Elsewhere, disappointed rescue workers were unable to locate survivors buried under a collapsed hotel in Padang after one sent a mobile phone text message to a relative on Friday saying he and some others were alive.

Frantic rescue efforts came to nothing on Saturday as sniffer dogs failed to detect life.

After several hours of digging through blocks of concrete, steel and bricks, rescue workers gave up. Padang police chief Colonel Boy Rafli Amar told reporters: "So far rescuers have found nothing."

Hidehiro Murase, head of a Japanese search dog team, said its search had been fruitless.

"We did an extensive search this morning, but there were no signs of life. Our dogs are trained to smell for living people, not the dead, and they didn't sense anything," he told the AP.

The UN said there are sufficient fuel stocks in the area for four days, but the road to the depot is cut off by landslides and shortages have inflated petrol prices six-fold.

Areas with huge levels of damage to infrastructure are in need of basic food and tents for temporary shelter, it said.

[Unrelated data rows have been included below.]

First-principles data

Task: estimate the DFT (PBEsol) result for Nb substituting for Ru in Sr3CoRuO6 (R-3c) (1 in 4).
Answer: substitution energy -5.45 eV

First-principles data

Calculations on orthorhombic La₄Zn₄Si₃Ge in Imm2 with DFT (r2SCAN) yield a transverse elastic wave velocity in the polycrystal of 3.211 km/s and a θD from elastic constants of 372.7 K. With DFT (r2SCAN), we obtain for triclinic Bi₅Sb₃O₁₄ in P1̄ an average nearest-neighbor distance around Sb (CN = 3) of 1.999 Å.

DFT results

Compound, Symmetry, System, Method, WF [eV]
BaIrGa2, R-3m, "(11-20) surface, 12.8 Å film", GGA-PBEsol, 3.3
Nb4SiBi2(1 0 0) surface, I4/mcm, thickness t = 10.5 Å, HSE, 4.4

Vice President Jusuf Kalla estimated that the quake damaged about 17 per cent of buildings in the worst-hit areas.

He said the recovery operation will cost at least $US400 million ($A460 million).

Military and commercial planes have shuttled in tonnes of emergency supplies.

Millions of dollars in aid and financial assistance has come from Australia, Britain, China, Denmark, the European Union, Germany, Japan, Malaysia, the Netherlands, Singapore, South Korea, Switzerland and the United States, Indonesian officials said.

Wednesday's quake originated on the same fault line that spawned the 2004 Asian tsunami that killed 230,000 people in a dozen nations.